# Work instructions:
Please reproduce the data in full, exactly as it stands.

# Dataset content:
--------------------
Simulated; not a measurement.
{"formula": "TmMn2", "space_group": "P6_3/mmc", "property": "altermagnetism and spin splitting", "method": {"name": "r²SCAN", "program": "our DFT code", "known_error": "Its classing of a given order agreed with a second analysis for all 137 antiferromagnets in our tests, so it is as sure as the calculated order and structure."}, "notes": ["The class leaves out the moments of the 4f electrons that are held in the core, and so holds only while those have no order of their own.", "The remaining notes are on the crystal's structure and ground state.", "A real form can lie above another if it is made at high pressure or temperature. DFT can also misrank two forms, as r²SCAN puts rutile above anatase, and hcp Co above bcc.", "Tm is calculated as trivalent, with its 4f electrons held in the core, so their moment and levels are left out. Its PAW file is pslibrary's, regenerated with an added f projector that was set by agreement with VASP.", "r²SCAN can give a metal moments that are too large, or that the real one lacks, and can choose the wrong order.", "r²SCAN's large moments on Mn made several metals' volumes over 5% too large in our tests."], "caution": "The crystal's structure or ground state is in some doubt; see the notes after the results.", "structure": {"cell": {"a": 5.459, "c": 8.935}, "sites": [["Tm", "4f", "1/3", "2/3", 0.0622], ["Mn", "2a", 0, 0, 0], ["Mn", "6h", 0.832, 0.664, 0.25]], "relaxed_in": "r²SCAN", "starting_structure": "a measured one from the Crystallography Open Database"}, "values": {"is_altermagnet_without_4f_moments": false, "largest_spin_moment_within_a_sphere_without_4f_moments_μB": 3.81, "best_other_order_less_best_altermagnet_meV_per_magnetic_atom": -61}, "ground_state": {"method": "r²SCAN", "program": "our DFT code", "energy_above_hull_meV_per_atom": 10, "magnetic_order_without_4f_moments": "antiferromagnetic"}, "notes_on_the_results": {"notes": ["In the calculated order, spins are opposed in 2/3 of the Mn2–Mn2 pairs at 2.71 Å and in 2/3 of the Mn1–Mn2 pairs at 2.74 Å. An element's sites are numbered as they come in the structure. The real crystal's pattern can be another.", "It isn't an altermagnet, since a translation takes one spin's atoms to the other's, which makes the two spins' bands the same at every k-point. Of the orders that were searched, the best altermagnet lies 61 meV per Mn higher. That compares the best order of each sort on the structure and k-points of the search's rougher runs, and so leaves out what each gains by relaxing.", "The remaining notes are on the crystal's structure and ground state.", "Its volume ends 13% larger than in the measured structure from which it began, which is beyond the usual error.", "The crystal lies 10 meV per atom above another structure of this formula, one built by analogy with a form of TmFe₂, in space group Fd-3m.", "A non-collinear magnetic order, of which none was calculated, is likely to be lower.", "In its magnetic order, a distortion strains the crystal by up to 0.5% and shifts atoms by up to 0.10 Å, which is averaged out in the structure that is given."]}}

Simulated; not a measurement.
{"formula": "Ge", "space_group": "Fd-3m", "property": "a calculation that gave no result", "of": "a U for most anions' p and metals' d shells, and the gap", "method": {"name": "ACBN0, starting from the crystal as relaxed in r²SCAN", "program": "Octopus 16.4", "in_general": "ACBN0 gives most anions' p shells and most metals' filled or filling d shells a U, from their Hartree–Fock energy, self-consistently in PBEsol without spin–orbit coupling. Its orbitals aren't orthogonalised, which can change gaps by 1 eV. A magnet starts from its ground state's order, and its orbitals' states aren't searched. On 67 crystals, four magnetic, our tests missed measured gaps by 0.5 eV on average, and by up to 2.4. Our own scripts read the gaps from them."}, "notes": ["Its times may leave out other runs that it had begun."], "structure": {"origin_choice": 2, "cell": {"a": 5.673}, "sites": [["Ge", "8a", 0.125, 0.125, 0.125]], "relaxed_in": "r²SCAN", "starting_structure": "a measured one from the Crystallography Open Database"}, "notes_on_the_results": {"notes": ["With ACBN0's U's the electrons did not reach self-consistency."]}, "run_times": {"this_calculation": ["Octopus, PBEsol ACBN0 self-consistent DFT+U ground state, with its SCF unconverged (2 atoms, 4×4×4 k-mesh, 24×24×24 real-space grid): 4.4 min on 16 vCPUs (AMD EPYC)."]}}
--------------------
# Solution to this task:
Simulated; not a measurement.
{"formula": "TmMn2", "space_group": "P6_3/mmc", "property": "altermagnetism and spin splitting", "method": {"name": "r²SCAN", "program": "our DFT code", "known_error": "Its classing of a given order agreed with a second analysis for all 137 antiferromagnets in our tests, so it is as sure as the calculated order and structure."}, "notes": ["The class leaves out the moments of the 4f electrons that are held in the core, and so holds only while those have no order of their own.", "The remaining notes are on the crystal's structure and ground state.", "A real form can lie above another if it is made at high pressure or temperature. DFT can also misrank two forms, as r²SCAN puts rutile above anatase, and hcp Co above bcc.", "Tm is calculated as trivalent, with its 4f electrons held in the core, so their moment and levels are left out. Its PAW file is pslibrary's, regenerated with an added f projector that was set by agreement with VASP.", "r²SCAN can give a metal moments that are too large, or that the real one lacks, and can choose the wrong order.", "r²SCAN's large moments on Mn made several metals' volumes over 5% too large in our tests."], "caution": "The crystal's structure or ground state is in some doubt; see the notes after the results.", "structure": {"cell": {"a": 5.459, "c": 8.935}, "sites": [["Tm", "4f", "1/3", "2/3", 0.0622], ["Mn", "2a", 0, 0, 0], ["Mn", "6h", 0.832, 0.664, 0.25]], "relaxed_in": "r²SCAN", "starting_structure": "a measured one from the Crystallography Open Database"}, "values": {"is_altermagnet_without_4f_moments": false, "largest_spin_moment_within_a_sphere_without_4f_moments_μB": 3.81, "best_other_order_less_best_altermagnet_meV_per_magnetic_atom": -61}, "ground_state": {"method": "r²SCAN", "program": "our DFT code", "energy_above_hull_meV_per_atom": 10, "magnetic_order_without_4f_moments": "antiferromagnetic"}, "notes_on_the_results": {"notes": ["In the calculated order, spins are opposed in 2/3 of the Mn2–Mn2 pairs at 2.71 Å and in 2/3 of the Mn1–Mn2 pairs at 2.74 Å. An element's sites are numbered as they come in the structure. The real crystal's pattern can be another.", "It isn't an altermagnet, since a translation takes one spin's atoms to the other's, which makes the two spins' bands the same at every k-point. Of the orders that were searched, the best altermagnet lies 61 meV per Mn higher. That compares the best order of each sort on the structure and k-points of the search's rougher runs, and so leaves out what each gains by relaxing.", "The remaining notes are on the crystal's structure and ground state.", "Its volume ends 13% larger than in the measured structure from which it began, which is beyond the usual error.", "The crystal lies 10 meV per atom above another structure of this formula, one built by analogy with a form of TmFe₂, in space group Fd-3m.", "A non-collinear magnetic order, of which none was calculated, is likely to be lower.", "In its magnetic order, a distortion strains the crystal by up to 0.5% and shifts atoms by up to 0.10 Å, which is averaged out in the structure that is given."]}}

Simulated; not a measurement.
{"formula": "Ge", "space_group": "Fd-3m", "property": "a calculation that gave no result", "of": "a U for most anions' p and metals' d shells, and the gap", "method": {"name": "ACBN0, starting from the crystal as relaxed in r²SCAN", "program": "Octopus 16.4", "in_general": "ACBN0 gives most anions' p shells and most metals' filled or filling d shells a U, from their Hartree–Fock energy, self-consistently in PBEsol without spin–orbit coupling. Its orbitals aren't orthogonalised, which can change gaps by 1 eV. A magnet starts from its ground state's order, and its orbitals' states aren't searched. On 67 crystals, four magnetic, our tests missed measured gaps by 0.5 eV on average, and by up to 2.4. Our own scripts read the gaps from them."}, "notes": ["Its times may leave out other runs that it had begun."], "structure": {"origin_choice": 2, "cell": {"a": 5.673}, "sites": [["Ge", "8a", 0.125, 0.125, 0.125]], "relaxed_in": "r²SCAN", "starting_structure": "a measured one from the Crystallography Open Database"}, "notes_on_the_results": {"notes": ["With ACBN0's U's the electrons did not reach self-consistency."]}, "run_times": {"this_calculation": ["Octopus, PBEsol ACBN0 self-consistent DFT+U ground state, with its SCF unconverged (2 atoms, 4×4×4 k-mesh, 24×24×24 real-space grid): 4.4 min on 16 vCPUs (AMD EPYC)."]}}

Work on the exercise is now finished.